— TASK TO CARRY OUT —
Search the records below for the word "molecular". Copy each line where it occurs.

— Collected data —
Simulation summary

We ran GGA-PBEsol on YSc2GaN4 (I4/mmm, No. 139) and found that its electron effective mass is 0.28 electron masses.
In experiments on CdSnAs2 (chalcopyrite, I-42d), the density is 5.72 g/cm³. We ran GGA-PBEsol on CdSnAs2 (P-4m2) and found that its density is 5.642 g/cm³, its mean distance to the nearest neighbour is 2.623 Å, its lattice constant a is 4.278 Å, its lattice constant c is 6.126 Å and its shortest distance from Sn to another atom is 2.647 Å.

DFT results

According to ωB97X-D3(BJ), the entrance-channel complex of HfI₄(g) + Si(O)(OSiH₃)₂(g) → Hf(OSiI(OSiH₃)₂)I3(g) (singlet; second reactant: a molecular model of a silanone, which is an Si=O; surface modeled: silica) has a Mayer bond order of the extra hafnium–oxygen bond connecting the two reactant fragments of 0.47 and a Hirshfeld charge of the first reactant fragment of 0.17 e.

Simulation summary

We ran hybrid DFT (HSE06) on Mo substituting for W in 3R-WS2 [R3m] (1 in 16) and found that its calculated widest gap near the Fermi level is 1.436 eV and its calculated gap between filled and empty levels is 1.436 eV. Measurements on undoped WS2 (3R, R3m) find an optical gap of 2.07 eV.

Calculated properties

vdW-DF2 run on HfI4 adsorbed on Ru(0001), with a quarter layer of O in hcp hollows (2×2), coverage 0.99 per nm², intact (remark: not checked against measurements; partly dissociated, with a bond stretched by over 18%; a bond of the surface opens) finished: adsorbate binding energy Eb (more negative = stronger binding) = -2.42 eV
ωB97M-V//r2SCAN+rVV10 run on atomic O adsorbed on α-cristobalite SiO2(101) with 4.9 Cl per nm², coverage 0.61 per nm² (remark: not checked against measurements; at best metastable, as a reacted form is lower in r2SCAN+rVV10; a bond of the surface opens) finished: adsorbate binding energy Eb (more negative = stronger binding) = -0.77 eV, Ead referenced to 0.5 O2 = 1.91 eV
r2SCAN+rVV10 run on Hf(NEt2)4 adsorbed on amorphous Al2O3 with 7.2 OH per nm², coverage 0.45 per nm², intact (remark: not checked against measurements; one small patch, and a learned potential made the glass; the surface is metastable, as it has a lower form; at best metastable, as a reacted form is lower in r2SCAN+rVV10) finished: adsorbate binding energy Eb (more negative = stronger binding) = -1.46 eV
rev-vdW-DF2//r2SCAN+rVV10 run on EtNH2 adsorbed on Si(100)-(2×1), with one H on each dimer atom, molecular adsorption, coverage 0.85 nm⁻² (remark: not checked against measurements) finished: adsorbate binding energy Eb (more negative = stronger binding) = -0.30 eV
HSE06-D3//r2SCAN+rVV10 run on BF3 adsorbed on amorphous HfO2 with 6.7 OH per nm², coverage 0.84 per nm², intact (remark: not checked against measurements; one small patch, and a learned potential made the glass; a bond of the surface opens) finished: adsorbate binding energy Eb (more negative = stronger binding) = -1.94 eV
rev-vdW-DF2 run on BCl3 adsorbed on Ir(111) (remark: this method missed its lab check) finished: adsorption energy ΔE_ads (exothermic negative) = -1.26 eV, ΔE_form with HCl, BH3 and H2 gases as the energy reference = -3.67 eV
rev-vdW-DF2//r2SCAN+rVV10 run on trifluoroacetylacetone (enol) adsorbed on β-Si3N4(0001) with 6.0 NH2 and 6.0 NH per nm², coverage 0.67 per nm², intact (remark: not checked against measurements; at best metastable, as a reacted form is lower in r2SCAN+rVV10) finished: adsorbate binding energy Eb (more negative = stronger binding) = -0.48 eV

First-principles data

According to MS2, Ge3N4 [I-43d] (remark: doubtful: it includes the strain energy of another functional's geometry) has an E − E(P63/m) of 54.62 meV per atom.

Computed values

| formula | symmetry | expt. | theory | ε∞ (r2SCAN) |
|---|---|---|---|---|
| LuHO | F-43m | - | r2SCAN | 4.61 |
| monoclinic K₂W₂O₇ (dipotassium ditungstate) | P2₁/c | - | r2SCAN | 3.80 |
| monoclinic Be₂In₂Te₅ | C2 | - | r2SCAN | 8.44 |
| rhombohedral La₂O₆SnZn | R3̄ | - | r2SCAN | 4.57 |
| rhombohedral perovskite cesium triiodogermanate | - | - | r2SCAN | 6.82 |
| monoclinic Cs₂NbO₆Sb | P2₁/m | - | r2SCAN | 2.95 |
| KNa(IO3)2 | Pc | - | r2SCAN | 3.21 |
| tetragonal In₂S₃ (diindium trisulfide) | I4₁md | In2S3 (β, I41/amd): electronic permittivity 6.5 (300 K, n-type) | r2SCAN | 4.27 |
| tetragonal CdIn₂P₄Si | I4̄2m | - | r2SCAN | 9.62 |
| orthorhombic BiBrS₂Sr | Pnma | - | r2SCAN | 5.86 |
| orthorhombic BrPZn₂ | Pna2₁ | - | r2SCAN | 5.73 |
| skutterudite Sn3Ir2Se3 | R-3 | - | r2SCAN | 14.42 |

[r2SCAN] BYNO, (110) thin film, thickness ~9 Å, Se replacing the outermost O atoms: work function = 4.16 eV
[LDA] orthorhombic MnTe2Zn [Pnnm], (001) face, 4.2 Å slab: work function = 5.13 eV
[rev-vdW-DF2] monoclinic Co2GeSi [P2_1], (100) face, 9.1 Å slab: work function = 4.74 eV
[SCAN] hexagonal Cu5W [P6_322], (10-10) face, 7.7 Å slab: work function = 4.20 eV
[PBEsol] hexagonal titanium monoselenide [P6_3/mmc], (10-10) face, 11.6 Å slab: work function = 3.95 eV
[PBEsol] B2 ScRu [Pm-3m], (110) surface, 13.6 Å film: work function = 3.82 eV
[LDA] orthorhombic Ge2IrNi [Pmn2_1], (100) face, 3.6 Å slab: work function = 4.91 eV
[PBEsol] monoclinic Ag2CuSn [P2_1/m], (010) face, 4.5 Å slab: work function = 4.50 eV
[PBE] TiSb2 [I4/mcm], (101) surface, 4.4 Å film: work function = 4.50 eV
[HSE03] tin(IV) selenide, point defect Bi_Sn in a sheet, with 25% bismuth: work function = 5.99 eV
[PBE] tetragonal N2TiZr [P4/mmm], (110) face, 11.0 Å slab: work function = 2.38 eV
[r²SCAN+rVV10] orthorhombic AgW2 [Fmmm], (001) face, 13.9 Å slab: work function = 5.93 eV
[WC] CoNi2Cu [Pmm2], (110) surface, 6.0 Å film: work function = 5.08 eV
[PBEsol] InZrCN, (110) film, about 9 Å thick (on the ordered crystal's own axes), with Al for the outermost In: work function = 4.02 eV
[PBE] trigonal tellurium, (0001) face, 13.9 Å slab: work function = 4.55 eV; vs expt.: Te (P3121): work function = 4.7 eV (polycrystal, preferred literature value)
[PBEsol] tetragonal C3TaTiV [I4mm], (110) face, 8.6 Å slab: work function = 3.91 eV
[PBE] orthorhombic PdPtSi2 [Pmn2_1], (100) face, 3.6 Å slab: work function = 4.93 eV
[PBE] hexagonal N2TaW [P-6m2], (11-20) face, 4.4 Å slab: work function = 4.04 eV
[PBEsol] gupeiite (triiron silicide), (110) face, 5.9 Å slab: work function = 4.92 eV
[LDA] 1T-nickel ditelluride, (10-10) face, 10.0 Å slab: work function = 4.92 eV; vs expt.: NiTe2 (P-3m1): work function = 4.5 eV (single crystal, (0001) face, 300 K, low-energy cutoff in two-photon photoemission)
[PBEsol] rhombohedral AsSbSiZn [R3m], (11-20) face, 6.1 Å slab: work function = 5.00 eV
[optB88-vdW] FeB-type hafnium monosilicide, (100) face, 13.8 Å slab: work function = 3.05 eV
[PBEsol] orthorhombic CrN3Ti2 [Immm], (010) face, 6.3 Å slab: work function = 3.38 eV
[PBE] rhombohedral C2ScV [R-3m], (10-10) face, 3.5 Å slab: work function = 3.11 eV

— SOLUTION —
According to ωB97X-D3(BJ), the entrance-channel complex of HfI₄(g) + Si(O)(OSiH₃)₂(g) → Hf(OSiI(OSiH₃)₂)I3(g) (singlet; second reactant: a molecular model of a silanone, which is an Si=O; surface modeled: silica) has a Mayer bond order of the extra hafnium–oxygen bond connecting the two reactant fragments of 0.47 and a Hirshfeld charge of the first reactant fragment of 0.17 e.
rev-vdW-DF2//r2SCAN+rVV10 run on EtNH2 adsorbed on Si(100)-(2×1), with one H on each dimer atom, molecular adsorption, coverage 0.85 nm⁻² (remark: not checked against measurements) finished: adsorbate binding energy Eb (more negative = stronger binding) = -0.30 eV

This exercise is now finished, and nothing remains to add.